Hawaiian Telcom is the latest traditional telco to see copper cable theft incidents rising in its service area, reporting that thieves recently stole about 300 feet of cable in Kalaeloa, near the now closed Barbers Point Naval Air Station (NAS).
The telco said that thieves sawed through two aerial cables, including a 400 pair and a 200 pair, on Franklin D. Roosevelt Avenue between Tulagi Avenue and Forrestal Avenue, potentially causing telephone and internet service disruption to more than 200 customers.

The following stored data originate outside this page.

[r²SCAN] P42/mnm phase of SnO2 containing 1.1×10²¹ tantalum atoms per cm³ in place of 4.17% of its tin atoms, neutral dopants in a periodic supercell, undoped r2SCAN lattice parameters, without SOC (remark: not checked against measurements; the Fermi level is uncertain): Fermi energy E_F above the conduction-band minimum (CBM) = 1.240 eV
[B2GP-PLYP-D3(BJ)//ωB97X-D3(BJ)] the gas-phase dissociation Hf(O)H → HfO + H (remark: not checked against measurements): energy required to break the bond at T = 0 K = 2.12 eV
[dielectric-dependent range-separated hybrid r²SCAN] Sn_S substitutional impurity in unsupported 2D penta-PdS2 (remark: such values missed their lab check): (0/1+) thermodynamic transition level above the valence band edge = 0.13 eV, (0/1+) thermodynamic transition level below the conduction band edge = 2.63 eV, defect level ε(+1/0) with respect to the vacuum level = -6.40 eV, (1-/0) thermodynamic transition level above the valence band edge = 2.02 eV, (1-/0) thermodynamic transition level below the conduction band edge = 0.73 eV, defect level ε(0/-1) with respect to the vacuum level = -4.50 eV
[r²SCAN+rVV10] amorphous RuO2 film on Ru(0001) bearing 3.8 OH/nm² (model of the native oxide on Ru), reaction Ru(tmm)(CO)3 → Ru(tmm)(CO)2* + CO* (and then CO leaves to the gas; Ru(tmm)(CO)3 = tricarbonyl(trimethylenemethane)ruthenium), 1.57 nm² periodic slab model (remark: not checked against measurements; one patch of a glass that a learned potential made): annealed-surface reaction energy, separated reactants to adsorbed products = -0.63 eV, E(separated products) − E(separated reactants), with the surface annealed = 0.74 eV, product desorption energy = 1.37 eV
[HSE06] single O vacancy in a freestanding SnO monolayer (remark: such sites, shapes and spins missed their lab check): spin magnetic moment per supercell, charge state +2 = 0.0 μB, spin magnetic moment per supercell, charge state +1 = 1 μB, spin magnetic moment per supercell, charge state 0 = 0.0 μB, spin magnetic moment per supercell, charge state -1 = 1 μB, spin magnetic moment per supercell, charge state -2 = 0.0 μB
[r²SCAN + T-matrix and Boltzmann transport] gallium mononitride (GaN), gallium-site barium, charge state -1, free-carrier scattering neglected, directionally averaged (remark: this method missed its lab check on dopants that give free carriers; the defect's scattering is probably a little low): defect concentration for a 10% reduction in lattice thermal conductivity at 300 K = 1.9e+18 cm⁻³, defect concentration for a 50% reduction in lattice thermal conductivity at 300 K = 3.9e+19 cm⁻³
[HSE06+rVV10 on r²SCAN+rVV10 geometries] single Na atom on freestanding 1H-phase WS2 monolayer with two S vacancies on opposite faces at nearest sites (remark: not checked against measurements): trans-sheet penetration energy barrier measured from the as-landed position = 7.31 eV
[optB88-vdW//rev-vdW-DF2] surface reaction RuO2_ads → RuO_ads + O_ads on Ru(0001) with 3.9 × 10¹⁴ cm⁻² of preadsorbed O, periodic surface cell of 1.02 square nanometres (remark: this method puts whole depositions too far uphill; the layer rearranges into a higher form than its reference, and a lower one may exist): ΔE_rxn (species adsorbed separately) = 0.23 eV
[r²SCAN with HSE06 band edges] GeSi3 (space group P-4m2, No. 115), carbon in an interstitial position, ordered structure, atoms exchanged with the bulk elements (remark: a lower state may be missing; not checked against measurements): energy of defect formation with the Fermi level at the gap centre = 3.39 eV, defect charge state q (E_F at midgap) = 0.00 e
[DD-RSH-CAM] α-GeTe (space group R3m), interstitial Cu (remark: a lower state may be missing; this method missed its lab check): q_max (stable charge states) = 1 e, lower limit of the stable charge states = 0.00 e
[ωB97M-V//ωB97X-D3(BJ)] gaseous MoCl3(NEtMe)⁻, anion of: trichloro(ethylmethylamido)molybdenum: multiplicity of the most stable spin state = 4
[LAK on r²SCAN geometries] amorphous GaZnO_x (Ga/Zn = 1/5), Zn atom (bonded to 4 O; 3.60 Å from the defect) at an O vacancy (charge 0; the missing O was bonded to 4 Zn; nearest metals Zn at 1.5 Å, Zn at 1.6 Å, Zn at 2.3 Å, Zn at 2.4 Å and Zn at 3.6 Å) (remark: such values missed their lab check; a learned potential made the glass; the sign means little, as η is near 1): zinc-67 quadrupolar coupling C_Q = 20.6 MHz
[HSE06 on r²SCAN+rVV10 geometries] 3-layer WS2 with AbA BcB CbC stacking, site order: bottom to top, uppercase = anion (remark: not checked against measurements): average electrostatic potential at the atoms of layer 2 relative to those of layer 1 (layers numbered from the bottom) = -42.7 mV, average electrostatic potential at the atoms of layer 3 relative to those of layer 2 (layers numbered from the bottom) = -6.2 mV
[r²SCAN] monoclinic hafnium(IV) oxide, defect pair of hafnium-site titanium and nitrogen in an interstitial position, charge-state-specific ground-state geometry (remark: not checked against measurements): (1+/2+) thermodynamic transition level above the valence band edge = 1.08 eV, dε(+2/+1)/dP, referenced to the VBM = -11 meV/GPa, rate of change with pressure of E_C − E_T for the (+2/+1) level = 16 meV/GPa
[PBEsol] aluminum- and scandium-doped Pca2_1 Hf0.5Zr0.5O2 with the two dopants on 6.25% and 6.25% of the cation sites respectively and 3.12% of the O sites vacant for charge compensation, zero stress, one Hf14Zr14Al2Sc2O62 SQS supercell, best unconstrained minimum-energy path found for switching 32 f.u. (remark: not checked against measurements; a more distorted form of the stress-free polar phase is lower; its saddle is one of uniform reversal): switching barrier E_b = 42.3 meV per formula unit
[r²SCAN] elemental silicon (Si), titanium in an interstitial position, total spin moment of 3 μB in the +1 charge state and 2 μB in the 0 charge state (remark: this level is far from its measurements; this method missed its lab check): (0/1+) thermodynamic transition level above the valence band edge = 0.69 eV, (0/1+) thermodynamic transition level below the conduction band edge = 0.08 eV [measured: Si (Fd-3m): defect level above the valence band 0.89 eV (for Ti, donor (0/+), interstitial), defect level below the conduction band 0.27 eV (for Ti, 298 K, donor, interstitial)]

Since 2011, Hawaiian Telcom said it has reported seven incidents of copper theft in this general area, which has been "relatively unoccupied" since the NAS closed in 1999.
Hawaiian Telcom said that it has deployed crews to replace the stolen cables and splice both the 400 pair and 200 pair sections. It expects the work to be completed this weekend.
This incident was reported to the Honolulu Police Department (HPD), but the thieves have not been apprehended and the case remains under investigation.
Similar to other states like West Virginia, Hawaii established a law that copper theft of one pound or more is a Class C felony. Other states, including Georgia, Iowa, Kentucky and Washington, have developed similar laws to help curb copper theft.
Frontier Communications reported that due to the passing of the West Virginia copper theft law, incidents dropped between 2011 and 2012.
Hawaiian Telcom and Frontier are not alone in fighting the copper theft problem. In recent years, a number of other mainland telcos, including AT&T (NYSE: T), FairPoint and Verizon (NYSE: VZ), have seen incidents of copper theft continue to rise.